The Crimson Thread
Dates2020 - Ongoing
- Location Australia, Australia
The Crimson Thread is an ongoing photographic project that investigates the ubiquitous presence of Australia's colonial history and attempts to better understand the impacts of colonisation and white privilege on contemporary Australian society. Using speculative documentary photography, the work encourages viewers to question official histories and to consider how strongly our past still exists in the present. The title of the project is taken from a quote by Sir Henry Parkes, a British-born Australian colonial politician who described Australia’s connection to the British motherland as, “the crimson thread of kinship, which defined Australia as a bastion of ‘whiteness’ in the Asian region.”
The work to date has been created by retracing part of the Royal Tour of Australia made by Queen Elizabeth II & the Duke of Edinburgh in 1954. To document what the contemporary settler society of Australia looks like today, our ongoing connection to the British monarchy and to highlight how the incessant honouring of colonial history generates and sustains white privilege.

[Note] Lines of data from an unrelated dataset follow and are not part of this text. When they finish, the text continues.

First-principles data

B1 strontium sulfide / GW (G0W0 from PBE) / theoretical E$_{g}$: 3.9 eV [expt.: band gap = 4.32 eV (an indirect gap, at an unstated temperature)]
monoclinic HfZrS$_{4}$ (space group P2$_{1}$/m), freestanding sheet, 1-layer slab / HSE06@PBE / theoretical E$_{g}$: 2.1 eV
YNbO4 (space group P21) / mBJ / theoretical E$_{g}$: 3.7 eV [expt.: YNbO4 (monoclinic fergusonite, C2/c): band gap = 4.56 eV (powder, 300 K, diffuse reflectance)]
rocksalt potassium hydride / HSE06 / theoretical E$_{g}$: 4.5 eV
Na2Zn (space group I4/mcm), (101) surface, 4.5 Å film / r²SCAN / theoretical E$_{g}$: 0.0 eV
(10$\bar{1}$0) hexagonal LaPtIn surface (space group P$\bar{6}$2m), film thickness 13.2 Å / PBEsol / theoretical E$_{g}$: 0.0 eV [expt.: bulk LaPtIn (P-62m): band gap = 0 eV (a metal, no gap)]
ScAlN2 (space group R-3m) / rev-vdW-DF2 / theoretical E$_{g}$: 0.8 eV
(100) monoclinic IrCoGeSi surface (space group P2$_{1}$), film thickness 9.2 Å / PBEsol / theoretical E$_{g}$: 0.0 eV
hexagonal MoGe (space group P6/mmm) / PBEsol / theoretical E$_{g}$: 0.0 eV
rhombohedral cadmium titanate / PBE / theoretical E$_{g}$: 3.1 eV [expt.: CdTiO3 (R-3): band gap = 3.98 eV (film, 125.07 nm, UV-Vis transmission)]
InAlN$_{2}$, thin film exposing the (11$\bar{2}$0) face, about 8 Å thick, orientation given in the ordered crystal's axes, with gallium in place of the outermost indium / PBE / theoretical E$_{g}$: 1.4 eV
CdCl2-type nickel iodide, freestanding sheet, 3-layer / PBEsol (remark: not the ground state; doubtful: so small a gap may close between the k-points) / theoretical E$_{g}$: 0.0 eV [expt.: NiI2 (R-3m): band gap = 2.03 eV (film, 1 layer, 2 K, scanning tunnelling spectroscopy)]
tetragonal CdPb$_{3}$O$_{4}$ (space group P4mm), freestanding sheet, 2-layer / HSE06@PBE / theoretical E$_{g}$: 2.5 eV
tetragonal Na$_{2}$BrF (space group P4/mmm) / r²SCAN / theoretical E$_{g}$: 5.4 eV
orthorhombic CoB (cobalt monoboride) (space group Cmcm), (010) surface plane, film thickness 3.6 Å / PBEsol / theoretical E$_{g}$: 0.0 eV [expt.: bulk CoB (Pnma): band gap = 0 eV (a metal, no gap)]
2H-tungsten disulfide, freestanding sheet, 2-layer / HSE06@PBE / theoretical E$_{g}$: 2.0 eV [expt.: WS2 (monolayer, P63/mmc): optical gap = 1.96 eV (monolayer, 300 K, photoluminescence)]
orthorhombic Si$_{5}$CGe$_{4}$ (space group Imm2) / HSE06+D3(BJ) (remark: doubtful: the step to a band edge, which was taken from another method's bands, may not hold here) / theoretical E$_{g}$: 0.0 eV
Mg$_{4}$ZnO$_{5}$, thin film exposing the (100) face, roughly 13 Å in thickness, a {211} face of the cubic parent, outermost magnesium substituted with tin / HSE06@PBE / theoretical E$_{g}$: 2.5 eV
WIrO4 (space group Cmmm), (100) surface, 6.5 Å film / PBEsol / theoretical E$_{g}$: 0.0 eV
Hf3GeSi2N8 (space group Pm) / PBE0@PBE / theoretical E$_{g}$: 4.0 eV
GeSiO4 (space group Pc) / PBEsol / theoretical E$_{g}$: 4.2 eV
monoclinic ZrSnS$_{4}$ (space group P2/m), freestanding sheet, 3-layer / rev-vdW-DF2 (remark: doubtful: the gap is so narrow that the bands may be crossed or inverted) / theoretical E$_{g}$: 0.1 eV
(100) tetragonal TiAu$_{3}$ surface (space group I4/mmm), film thickness 8.5 Å / revPBE / theoretical E$_{g}$: 0.0 eV
(010) m-zirconia surface, film thickness 5.2 Å / HSE06@PBE / theoretical E$_{g}$: 3.7 eV [expt.: bulk ZrO2 (P21/c): band gap = 5.5 eV]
r2SCAN+D3(BJ) run on Mg2Cd3S3Te2(11-20) slab (space group R3m), 8.5 Å film finished: theoretical band gap = 2.1 eV
DFT-HSE06 run on LaPtGa2(001) slab (space group Cmcm), 8.6 Å film finished: theoretical band gap = 0.0 eV
rVV10 run on FeCuO (space group P4/nmm), sheet, 2 layers (remark: not the ground state) finished: cleavage energy = 0.9 J/m2
DFT-r2SCAN run on BaLaCuS2Se (space group Cmcm), Cl substituting for Se, 1 in 6 finished: substitution energy = 0.4 eV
Calculated properties

formula & space group & case & functional & DOS near E$_{F}$ (about ±0.2 eV) [states/eV per atom] \\
\hline
Ni2Ge & P63/mmc & at 6 GPa & vdW-DF & 0.658 \\
TiNiGeSi & Pm & - & rSCAN & 0.553 \\
cubic Laves phase LaAl2 & Fd-3m & at 1.5 GPa & DFT (PBEsol) & 0.616 \\
As$_{2}$In$_{2}$KY & Pmm2, #25 & under 3 GPa & DFT-LDA & 0.390 \\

First-principles data

Task: estimate the DFT (r2SCAN) result for monoclinic Ga₅GeBiAs₃ (space group Cm).
Answer: calculated density 5.82 g/cm³, energy above the lowest-energy combination of other phases 56 meV/atom, cohesive energy per atom 3.12 eV/atom and DOS at E_F 0.18 per eV per atom

Task: estimate the DFT (r2SCAN) result for orthorhombic WHf₃C₄ (space group Cmmm).
Answer: calculated density 13.49 g/cm³, energy above the lowest-energy combination of other phases 63 meV/atom, cohesive energy per atom 7.98 eV/atom and DOS at E_F 0.30 per eV per atom

Task: estimate the hybrid DFT (HSE06) result for orthorhombic Cu₇PbCa₈F₃₂ (space group Cmmm).
Answer: calculated density 4.13 g/cm³ and energy above the lowest-energy combination of other phases 22 meV/atom

Task: estimate the DFT (r2SCAN) result for Li4Ca3AlPN6 (space group Cm).
Answer: calculated density 2.81 g/cm³, energy above the lowest-energy combination of other phases 9 meV/atom and cohesive energy per atom 4.30 eV/atom

Task: estimate the DFT (r2SCAN) result for cubic Os₇Er₄Ge₆ (space group Im-3m).
Answer: calculated density 14.22 g/cm³, energy above the lowest-energy combination of other phases 15 meV/atom and DOS at E_F 0.88 per eV per atom

Q: What does r²SCAN+rVV10 give for NaSn2O3(OH)3 (space group Cm)?
A: The calculated density is 4.70 g/cm³, the energy above the lowest-energy combination of other phases is 44 meV/atom and the cohesive energy per atom is 4.29 eV/atom.

Q: What does r²SCAN+rVV10 give for monoclinic AlBiS₃ (space group C2/m)?
A: The calculated density is 4.52 g/cm³, the energy above the lowest-energy combination of other phases is 63 meV/atom and the cohesive energy per atom is 3.88 eV/atom.

Q: What does r²SCAN+rVV10 give for TlBO2 (space group R-3c)?
A: The calculated density is 6.81 g/cm³, the energy above the lowest-energy combination of other phases is 40 meV/atom and the cohesive energy per atom is 5.53 eV/atom.

Q: What does r²SCAN+U give for triclinic V₉HfO₂₅ (space group P-1)?
A: The calculated density is 3.89 g/cm³ and the energy above the lowest-energy combination of other phases is 59 meV/atom.

Q: What does DFT (r2SCAN) give for cubic Sc₃Te₄ (space group I-43m)?
A: The calculated density is 5.30 g/cm³, the energy above the lowest-energy combination of other phases is 48 meV/atom, the cohesive energy per atom is 4.43 eV/atom and the DOS at E_F is 0.50 per eV per atom.

Q: What does r²SCAN+rVV10 give for CaCd3Sb4O14 (space group R-3m)?
A: The calculated density is 6.64 g/cm³, the energy above the lowest-energy combination of other phases is 0 meV/atom and the cohesive energy per atom is 4.42 eV/atom.

Task: estimate the DFT (r2SCAN) result for Y3As2Se (space group Immm).
Answer: calculated density 5.62 g/cm³, energy above the lowest-energy combination of other phases -7 meV/atom, cohesive energy per atom 5.39 eV/atom and DOS at E_F 0.26 per eV per atom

Calculated properties

B3LYP-D4/C-PCM run on fourth transition state in the aqueous cleavage of the Ge-N bond of Ge(OH)3-NH2 (a cluster model of the oxidised surface of a nitride of Ge) by H2O2 (keeping its O-O bond), 3 further explicit waters, etchant at 1 mol/L, associative path; at this point: Ge-O breaks finished: Ge–N distance to the leaving group = 2.037 Å, absolute value of the imaginary frequency = 55 cm^-1
transition-state theory on r2SCAN+rVV10 run on clean Mo(110), reaction Hf(OiPr)4 → Hf(OiPr)3* + OiPr* (Hf(OiPr)4 = tetraisopropoxohafnium), lateral cell area 1.54 nm², under 10 Pa of gas (remark: this method missed its lab check on sticking probabilities; the product can fall back, so it assumes a further step that takes 1 s) finished: common logarithm of the net per-site reaction rate in s⁻¹ at 150 °C, competition from other reactions ignored = 3.6, common logarithm of the net per-site reaction rate in s⁻¹ at 250 °C, competition from other reactions ignored = 3.2, common logarithm of the net per-site reaction rate in s⁻¹ at 350 °C, competition from other reactions ignored = 2.9, common logarithm of the net per-site reaction rate in s⁻¹ at 450 °C, competition from other reactions ignored = 2.7
harmonic transition-state theory on rev-vdW-DF2 run on hydrogen transfer from adsorbed NH₂NH to the N-terminated ε-TaN(101̄1) surface to form adsorbed NHNH (remark: this method missed its lab check on barriers) finished: log10 k_fwd (s⁻¹) at 200 °C = 9.1, log10 k_fwd (s⁻¹) at 300 °C = 9.8, log10 k_fwd (s⁻¹) at 400 °C = 10.2, base-10 logarithm of the per-site reverse rate constant in s⁻¹ at 300 °C and unit coverages = -5.3
transition-state theory on optB88-vdW//r2SCAN+rVV10 run on clean Ru(0001), reaction RuO4 → RuO3* + O* at a full inhibitor layer of isopropanol (bound by iPrOH → C3H7O* + ½ H2; 3.8 per nm²), lateral cell area 1.57 nm², under 10 Pa of gas (remark: not checked against measurements; an upper limit; the inhibitors move aside, over an unknown barrier; with estimated vibrations) finished: log10 of the reactive sticking probability at 250 °C = 0.0
scalar-relativistic r2SCAN run on isolated neutral S–Cr diatomic system, lowest electronic state found, positive when Cr carries the partial positive charge finished: electric dipole moment μ(r = 1.1 Å) = -0.23 D, electric dipole moment μ(r = 1.2 Å) = 0.59 D, electric dipole moment μ(r = 1.3 Å) = 0.68 D, electric dipole moment μ(r = 1.4 Å) = 1.66 D, electric dipole moment μ(r = 1.5 Å) = 2.15 D, electric dipole moment μ(r = 1.6 Å) = 2.66 D
DFT (PBEsol) run on diamond (carbon), fluorine interstitial defect (Fᵢ), charge state +1 (remark: from a small supercell, whose images affect the defect strongly; rough, as an atom is too loosely held to be harmonic) finished: minimum principal value of the onsite force-constant tensor Φ_ii of the fluorine atom = 5.2 eV/Å², on-site force constant of F along the intermediate principal axis = 23.5 eV/Å², on-site force constant of F along the stiffest direction = 91.2 eV/Å²
DFT (r2SCAN) run on stack of SiO2 on relaxed Si0.5Ge0.5(001), interface #2 (remark: one small model of the interface; the alloy is an ordered stand-in; the same calculation in HSE06 missed its lab check) finished: VBO (VBM of Si₀.₅Ge₀.₅ minus VBM of amorphous SiO₂) = 3.64 eV, conduction band edge offset between Si₀.₅Ge₀.₅ and amorphous SiO₂ (positive when the Si₀.₅Ge₀.₅ edge is lower) = 2.13 eV
B3LYP-D4/C-PCM run on first intermediate in the aqueous cleavage of the Ge-O bond of Ge(OH)3-OH by HF2⁻, 3 further explicit waters, etchant at 1 mol/L, associative path; at this point: adduct finished: Ge–O distance to the leaving group = 1.816 Å, Ge–F distance to the incoming group = 1.895 Å, ∠(new bond, bond to LG) = 89 °
DFT (PBEsol) run on (NH₂ + H)/Si(100)-(2×1) with one pair on every dimer and all pairs oriented alike along the row, band of the scissor of NH2 bonded to Si (4 modes per cell), simulation cell of 1.2 nm² finished: intensity-weighted harmonic frequency ΣI_iω_i/ΣI_i = 1501 cm^-1
DFT (PBEsol) run on Au4 Ca3 [R3̄], cell and coordinates from the r²SCAN meta-GGA finished: ρ₀λ product along a (constant mean free path approximation) = 23.8 ×10⁻¹⁶ Ω m², resistivity–mean free path product for transport along c, constant-λ approximation = 19.9 ×10⁻¹⁶ Ω m², ρ×λ figure of merit (constant mean free path, from the isotropic average of the conductivity tensor) = 22.3 ×10⁻¹⁶ Ω m²
rev-vdW-DF2//r2SCAN+rVV10 run on solid iridium [Fm-3m], etch reaction Ir(s) + 3 Hacac(g) → Ir(acac)3(g) + 1.5 H2(g) (remark: only r2SCAN+rVV10 has a lab check's verdict) finished: net reaction energy per atom removed = 1.38 eV
ωB97M-V//PBE0-D3(BJ) run on gas-phase reaction BiH2I → BiH + HI (remark: not checked against measurements; spin-orbit coupling is treated only roughly) finished: ΔH_298K for the reaction = 102.6 kJ/mol, reaction Gibbs energy, Δ_rG, at T = 298 K and p = 1 bar = 69 kJ/mol, reaction Gibbs energy, Δ_rG, at T = 500 K and p = 1 bar = 46 kJ/mol, reaction Gibbs energy, Δ_rG, at T = 700 K and p = 1 bar = 23 kJ/mol
RPBE//rev-vdW-DF2 run on surface reaction Al(N(CH₃)₂)3Cl(ads) → Al(N(CH₃)₂)3(ads) + Cl(ads) on aluminum-terminated γ-TiAl(110) (remark: this method puts whole depositions too far uphill) finished: reaction energy with each species adsorbed separately = -0.05 eV
DFT (r2SCAN) run on cobalt disilicide [Fm3̄m], fluorite, under uniaxial compressive stress in the [100] direction finished: length of the most stretched Si–Si bond at 10% compressive strain = 2.759 Å, length of the most stretched Si–Si bond at 12% compressive strain = 2.780 Å
HSE06-D3(BJ)//r2SCAN+rVV10 run on α-cristobalite SiO2(101) with 4.9 single silanols per nm², reaction O-Hf(MeCp)2(OMe)* + O3 → O-Hf(MeCp)(OMe)(MeCpO3)* (oxidant's insertion; following O-H* + Hf(MeCp)2Me(OMe) → O-Hf(MeCp)2(OMe)* + CH4; the grafted Hf is bonded to one O of the surface), 1.63 nm² cell (remark: not checked against measurements; one determinant describes ozone poorly) finished: activation energy from an intermediate = 0.09 eV, apparent activation energy (TS relative to the separated reactants) = -0.17 eV, ΔE‡_rev = 0.87 eV, overall activation energy, largest rise from any state to a later one = 0.09 eV
B2GP-PLYP-D3(BJ)//ωB97X-D3(BJ) run on gas-phase dissociative ionization e⁻ + MoCl4(OMe) → MoCl4 + OCH3⁺ (rearranged) + 2 e⁻ (remark: not checked against measurements) finished: thermochemical threshold at 0 K = 9.65 eV
r2SCAN+rVV10 run on unsupported monoclinic θ-Al₂O₃(2̄01) film (C2/m, 4 cation layers), indices in the a, b, c = 11.8, 2.9, 5.6 Å setting, adsorbate-free (remark: not checked against measurements; the film left that phase as it relaxed, and what it became depends on the search; the k-mesh can miss a band edge) finished: ionization energy averaged over both surfaces = 7.93 eV, EA (average of both surfaces) = 2.99 eV, calculated E_gap (counting any surface states) = 4.94 eV
PBE0-D3(BJ) run on gas-phase reaction Ge(nBu)Cl3 → GeHCl3 + C4H8, C4H8: 1-butene (remark: not checked against measurements) finished: ΔH_298K for the reaction = 145.5 kJ/mol, reaction entropy at 298 K and 1 bar = 165 J/(mol K)
RPBE ΔSCF on r2SCAN+rVV10 geometries run on clean W(110), O atom (in C5MoO5; bonded to C, and to 2 W of the surface) of the adsorbed product of the step Mo(CO)6 → Mo(CO)5* + CO*, at a coverage of 0.88/nm² (remark: its lab check passed, but had no case like this; the product may have lower forms) finished: O 1s BE (vs. E_F, one-point calibration to experiment) = 531.46 eV
transition-state theory on ωB97M-V//r2SCAN+rVV10 run on a-Si₃N₄ slab terminated by NH₂ (4.3 nm⁻²) and NH (4.3 nm⁻²), reaction [C5H7O2]* + Hf(OtBu)4 → OtBu* + [C5H7O2]Hf(OtBu)3 (Hf(OtBu)4 = tetrakis(tert-butoxo)hafnium) at a full inhibitor layer of acetylacetone (enol) (bound by Hacac + NH2* → C5H7O2* + NH3; 3.4 per nm²), lateral cell area 1.16 nm², under 10 Pa of gas (remark: not checked against measurements; crowded by its periodic images; from a constrained structure, not a true saddle; its edge-sharing tetrahedra may be unusually reactive; one patch of a glass that a learned potential made; the final products' energy is unknown; the slab has a lower form; with estimated vibrations) finished: common logarithm of the net per-site reaction rate in s⁻¹ at 150 °C, competition from other reactions ignored = -76.6, common logarithm of the net per-site reaction rate in s⁻¹ at 250 °C, competition from other reactions ignored = -63.3, common logarithm of the net per-site reaction rate in s⁻¹ at 350 °C, competition from other reactions ignored = -54.2
r2SCAN+rVV10 run on a shorted capacitor of tetragonal (P4mm) BaTiO3 (001) between SrO-ended SrRuO3(001) electrodes, 17 cation planes thick, ending in TiO2, at -3% biaxial strain, cubic perovskite SrRuO3 strained to fit the film, abrupt single-domain model, planes counted from the interface that the polarization points away from (remark: not checked against measurements) finished: out-of-plane polar displacement of cations relative to anions in cation layer 1 = 0.17 Å, out-of-plane polar displacement of cations relative to anions in cation layer 2 = 0.19 Å, out-of-plane polar displacement of cations relative to anions in cation layer 3 = 0.19 Å, out-of-plane polar displacement of cations relative to anions in cation layer 4 = 0.18 Å, out-of-plane polar displacement of cations relative to anions in cation layer 5 = 0.19 Å, out-of-plane polar displacement of cations relative to anions in cation layer 6 = 0.17 Å
DD-RSH-CAM run on IGZO [R3m], gadolinium replacing zinc (Gd_Zn) (remark: a further charge may be stable; this method missed its lab check) finished: highest stable defect charge state = 1 e, lowest thermodynamically stable charge state = 0.00 e
DFT (r2SCAN) run on one added water molecule (whole or as two hydroxyls) in amorphous In-Ga oxide (In:Ga = 1:5), charge 0, as two hydroxyls, with O bonded to Ga at 1.96 Å, Ga at 2.25 Å, In at 2.31 Å, and O bonded to Ga at 1.91 Å, Ga at 1.96 Å (remark: a learned potential made the glass) finished: ω_max of the defect (harmonic, host fixed) = 3663 cm^-1, average Bader charge of those O atoms = -1.29 e
ωB97M-V//ωB97X-D3(BJ) run on gas-phase dissociative electron attachment e⁻ + Sb(SiMe3) → Sb⁻ + SiMe3 (remark: not checked against measurements) finished: thermochemical threshold at 0 K = 1.33 eV
DFT-LDA run on wurtzite AlN co-doped with Li (2.08% of cation sites) and Si (4.17% of cation sites), no applied stress, one SQS realization with cell contents Al₄₅Si₂LiN₄₈ (remark: the same calculation in r2SCAN+rVV10 missed its lab check) finished: electronic dielectric constant in the basal plane = 4.46, optical dielectric constant along the c-axis = 4.69
HSE06 (partly with r2SCAN force constants) + T-matrix and Boltzmann transport run on bixbyite indium sesquioxide, magnesium interstitial defect (Mgᵢ), N_defect = 1e20 cm^-3, charge state +2, free-carrier scattering omitted (remark: the same calculation in r2SCAN missed its lab check on dopants that give free carriers; the defect's scattering is probably a little low) finished: thermal conductivity (lattice part, 200 K) = 17.3 W/(m·K), thermal conductivity (lattice part, 400 K) = 8.26 W/(m·K), thermal conductivity (lattice part, 600 K) = 5.74 W/(m·K)
RPBE on rescaled r2SCAN geometries run on titanium [P6₃/mmc], boron interstitial defect (Bᵢ), B in its ground-state site, adjacent to 6 Ti, reference state: alpha-rhombohedral boron (remark: the same calculation in r2SCAN missed its lab check on heats of solution) finished: E_sol (no ZPE) = -0.33 eV
PBEsol ΔSCF on r2SCAN+rVV10 geometries run on hydroxyl-covered monoclinic HfO₂(1̄11) with OH densities of 2.3 nm⁻² (terminal) and 2.3 nm⁻² (bridging), N atom (bonded to 2 C and Si, and to Hf of the surface) of intact adsorbed SiH(NMe2)3, at a coverage of 0.76/nm² (remark: not checked against measurements) finished: N 1s core-level shift relative to N bonded to 2 C and Si in gas-phase SiH(NMe2)3 = 0.25 eV
r2SCAN+rVV10//PBE0-D3(BJ) run on gas-phase reaction CH3N(CH3)CHCHN(CH3)CH3 → CH3N(CH3)CHCHNCH3 + CH3 finished: ΔH_298K of reaction = 209.4 kJ/mol
r2SCAN + transition-state theory with r2SCAN vibrations run on ruthenium monosilicide [Pm3̄m], 0.2 at% Si above stoichiometry (remark: this method missed its lab check on diffusion in compounds; a lower path may exist) finished: diffusion activation energy Q of Si for net transport, not tracer diffusion, at 300 °C = 2.84 eV, log10 D_Si (cm²/s) at 100 °C, net transport, not tracer = -35.9, log10 D_Si (cm²/s) at 300 °C, net transport, not tracer = -22.5, log10 D_Si (cm²/s) at 400 °C, net transport, not tracer = -18.8, pre-exponential factor of the net-transport (not tracer) diffusion coefficient of Si = 300 cm²/s, activation volume describing the pressure dependence of the net-transport, non-tracer diffusivity of Si = 1.57 atomic volumes
PBEsol on rescaled r2SCAN geometries run on Ru2 Si1 [Pnma], freestanding 0.4 nm (010) film, 2 monolayers, 300 K, transport along [001] (remark: not checked against measurements; very sensitive to the Fermi level) finished: ballistic electrical conductance per unit transverse length = 1.75 G₀/nm, ballistic conductance per unit cross-sectional area = 0.340 ×10¹⁵ S/m², ballistic conductance per unit area relative to bulk = 0.621, ratio of electrical conductivity to that of the bulk for a common constant relaxation time = 0.443
HSE06 on r2SCAN geometries run on amorphous mixed oxide of indium, gallium and zinc in the atomic proportions 1:2:1, O atom (bonded to 1 In, 2 Ga and 1 Zn; 2.88 Å from the defect) at interstitial H (charge -1; as H on metal; nearest metals Ga at 1.5 Å, Ga at 2.7 Å, In at 2.8 Å, Ga at 3.0 Å and Ga at 3.0 Å) (remark: such values missed their lab check; a learned potential made the glass; usually not the lowest form at this charge; includes a lasting rearrangement of the glass; the sign means little, as η is near 1) finished: ¹⁷O quadrupolar coupling constant C_Q = -2.22 MHz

Calculated properties

AgGaSnS4 [I-4] / a fit to the RPA's screening (on r2SCAN's bands) / inverse range of the screening 1.25 Å⁻¹
Cl4Li2Zn [Fd-3m, #227] / a fit to the RPA's screening (on r2SCAN's bands) / inverse range of the screening 1.29 Å⁻¹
First-principles data

| Formula | Symmetry | System | Theory | Calculated bandgap energy [eV] |
|---|---|---|---|---|
| ordered Sc0.75Al0.25N | I4/mmm | +1% biaxial strain in the (001) plane | GGA-PBE | 0.37 |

Alongside the documentary approach, the project combines four visual pillars. Australian landscapes by which history is reimagined through the eyes of British invaders descending on this strange new land. A series of objects representing the ideas of 'progress' that drove imperialism. Staged portraits to each depict a paradigm introduced by colonialism that persists in society today. The work is produced on 120mm film and these approaches are intertwined with archival material related to the 1954 Royal Tour of Australia and key political standpoints from throughout the 20th century, such as the White Australia immigration policies.